The New York State Pavilion in Queens could one day witness a radical redesign as the winners of an ideas competition to give the pavilion a new breath of life are announced.
Originally designed by Philip Johnson and located in Flushing Meadows Corona Park, the pavilion is a fine example of architecture from the atomic age. Once part of the 1964 World’s Fair, it is now the only structure still standing from the event.
As covered by AN earlier this year, a competition organized by The National Trust for Historic Preservation, People for the Pavilion, and Queens Borough President Melinda Katz was held to generate ideas on how to rejuvenate the pavilion. The competition garnered more than 250 submissions: Deborah Berke, founding partner of Deborah Berke Partners and new dean of the Yale Architecture School, Paul Goldberger, and other design critics were on hand to judge the entries.
Claiming a prize of $3,000, Seattle-based architects Sarah Wan and Aidan Doyle, were crowned as winners for their “Hanging Meadows” proposal. In what appears to be a gigantic, curvaceous greenhouse containing a variety of greenery of all sizes, Wan and Doyle’s design will never be realized. The competition, no matter how strong the winning design may be, was only created to showcase the pavilion’s potential. According to theNew York City Department of Parks and Recreation, the structure could cost more than $52 million to do up, though the city officials have allocated $12.9 million for it.
“It’s an iconic landmark,” Wan said of Johnson’s pavilion. “We’re always interested in new ideas and how older buildings in disuse can become new revitalized structures.”
Of the proposals submitted, a select group, including the runners up and third place entries, as well as the winners of the Queens residents–only submissions will be on show at the nearby Queens Museum. The exhibition starts today and runs through August 28.

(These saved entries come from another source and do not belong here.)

Calculated properties

| formula | space group | case | experiment | functional | remark | result |
|---|---|---|---|---|---|---|
| monoclinic Na₂HOBr | P2₁/m, no. 11 | - | - | r²SCAN+D3(BJ) | - | formation energy -1.68 eV/atom |
| rhombohedral BaIrNiAg | R3m, no. 160 | - | - | HSE06 hybrid DFT | - | formation energy 0.09 eV/atom |
| tetragonal BaGa₂Po₄ | I422, no. 97 | - | - | MS0 | - | density of states within about 0.4 eV of the Fermi level 0.089 states/eV per atom |
| orthorhombic HfSi | Cmcm, no. 63 | - | - | DFT (PBEsol) | - | lowest optical phonon at the zone centre (negative if imaginary) 118.2 cm⁻¹ |
| Pb4Ge2S3Se3 | C2/m | - | - | DFT-LDA | doubtful: it includes the strain energy of another functional's geometry | formation energy -0.41 eV/atom |
| GaAl6As7 | I-4m2 | - | - | r2SCAN meta-GGA | - | hole mass (harmonic mean over directions) 0.252 m_e |
| rhombohedral Al₅P₂As₂Sb | R3m, no. 160 | under an applied pressure of 6 GPa | - | r2SCAN meta-GGA | - | lattice constant a 3.931 Å; lattice constant c 48.35 Å; density 3.606 g/cm³; mean distance to the nearest neighbour 2.377 Å; shortest distance from As to its first shell of neighbours 2.403 Å; longest distance from As to its first shell of neighbours 2.407 Å |
| tetragonal Cd₃Hg₂SeTe₄ | I4̄m2, no. 119 | - | - | PET-OMat-S+D3(BJ) (machine-learned potential) | - | volume 33.7 Å³/atom |
| orthorhombic RuPtO₄ | Cmmm, no. 65 | - | - | r2SCAN meta-GGA | doubtful | lowest optical phonon at the zone centre (negative if imaginary) 117.0 cm⁻¹ |
| full-Heusler TaFe2Al | Fm-3m | +2.4% biaxial strain in the (110) plane | - | PET-OMat-S (machine-learned potential) | - | energy relative to the unstrained cell 19.34 meV/atom; mean in-plane stress, positive in tension 9.559 GPa |
| cubic ThO₂ | Fm3̄m, no. 225 | - | thermal conductivity = 10 W/(m K) (cubic, ceramic, 293 K) | r2SCAN meta-GGA | - | lowest optical phonon at the zone centre (negative if imaginary) 272.7 cm⁻¹; mean lattice thermal conductivity at 300 K 15.62 W/(m K); mean lattice thermal conductivity at 300 K with a single isotope of each element 15.63 W/(m K) |
| orthorhombic InAl₃PAs₃ | Pmm2, no. 25 | uniaxially strained by -2% along [010] | - | DFT (PBEsol) | - | energy relative to the unstrained cell 3.017 meV/atom; uniaxial stress, positive in tension -2.080 GPa |
| YAuGe | P63mc | - | - | BEEF-vdW | - | formation energy -0.78 eV/atom |
| tetragonal Mg₂CdZn₂O₅ | I4̄m2, no. 119 | - | - | optB86b-vdW | - | volume 12.8 Å³/atom |
| tetragonal YInSbAsO₈ | I4̄m2, no. 119 | - | - | DFT (PBEsol) | without LO-TO splitting | highest zone-center phonon 860 cm-1 |
| cubic Ag₆InSn | Fm3̄m, no. 225 | - | - | PET-OMat-S (machine-learned potential) | - | volume 19.2 Å³/atom |
| cubic NiAu₇ | Fm3̄m, no. 225 | - | - | DFT-LDA | - | volume 15.9 Å³/atom |
| zinc-blende SiGe | F-43m | +1.5% biaxial strain in the (111) plane, other dimensions held | - | GFN1-xTB (tight binding) | - | energy relative to the unstrained cell 5.666 meV/atom; mean in-plane stress, positive in tension 2.506 GPa |
| orthorhombic ScAlN₂ | Pmc2₁, no. 26 | uniaxially strained by +0.75% along [010] | - | TM | - | volume 11.9 Å³/atom |
| orthorhombic SrBaAl₂ | Amm2, no. 38 | - | - | DFT (PBEsol) | without LO-TO splitting | highest zone-center phonon 315 cm-1 |
| hexagonal Cr₂InB | P6₃/mmc, no. 194 | in the Cr₂AlB lattice | - | HSE06 hybrid DFT | - | magnetic moment 0.29 μB/atom |
| Ca2AgO6I | R3 | +4.5% uniaxial strain along [1-100] | - | r2SCAN meta-GGA | without LO-TO splitting | highest zone-center phonon 665 cm-1 |
| TaNbMo2 | P4/mmm | - | - | SevenNet-l3i5 (machine-learned potential) | - | volume 17.0 Å³/atom |
| rhombohedral Ga₇P₅Sb₂ | R3m, no. 160 | in the In₇P₅Sb₂ lattice | - | PET-MAD-S 1.6 (machine-learned potential) | - | lowest optical phonon at the zone centre (negative if imaginary) 32.44 cm⁻¹ |
| orthorhombic K₂PdO₂ | Cmc2₁, no. 36 | - | - | HSE06 hybrid DFT | doubtful: it includes the strain energy of another functional's geometry | formation energy -1.06 eV/atom |
| trigonal ZrMn₂O₆ | P3̄1m, no. 162 | - | - | DFT-LDA | not the ground state | largest spin moment on one atom 2.349 μB |
| rhombohedral Au₈SF₆ | R3̄, no. 148 | - | - | r2SCAN meta-GGA | - | calculated band gap 0.16 eV |
| hexagonal TaCu₂ | P6/mmm, no. 191 | - | - | HSE06 hybrid DFT | - | calculated band gap 0.00 eV |
| γ′-Ni₃Al | Pm3̄m, no. 221 | - | saturation moment per atom = 0.0563 μB (magnetization measurement) | LDA (VWN) | - | magnetic moment 0.08 μB/atom |
| trigonal Hf₂TiSe₄Te₂ | P3m1, no. 156 | - | - | HSE06+D3(BJ) | - | density of states within about 0.2 eV of the Fermi level 0.165 states/eV per atom |
| InGa3AsSb3 | Pm | - | - | DFT (PBEsol) | - | volume 28.5 Å³/atom |
| monoclinic Cd₄SeTe₃ | Pm, no. 6 | -1.5% isotropic strain within the (001) plane | - | DFT (PBEsol) | - | lowest optical phonon at the zone centre (negative if imaginary) 24.15 cm⁻¹ |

Submissions so far mostly depict colorful scenes that refer back to the pavilion’s original red and yellow coloring. These include the “Queens Pavilion Cheeseburger Museum,” “Trampoline Castle,” “The Funland of Art” (that promises to be “the most fun your kids will ever have”), and the “Pavilion for the People.”
Architect Cesar Juarez and artist Alida Rose Delaney won the Queens-only submission. The two conceived of a performance space and stadium seating set in a public park. This was achieved through the removal of the original low-rise pavilion walls that trace its perimeter to facilitate the structures merging with its environmental context. Speaking in the Wall Street Journal, Juarez cited his childhood fascination with the pavilion. “There’s a lot of mystery and intrigue to it,” he said.
Meanwhile, Stephanie Meeks, president and chief executive of the National Trust for Historic Preservation, mentioned how further development on the structure could one day take place when a “strong and innovative vision of the pavilion’s future role in the community” is established. “We certainly hope it will encourage designers and visitors alike to think about the historic assets in their own neighborhoods that, with a little love and ingenuity, can continue to play a vibrant role in our lives,” she added.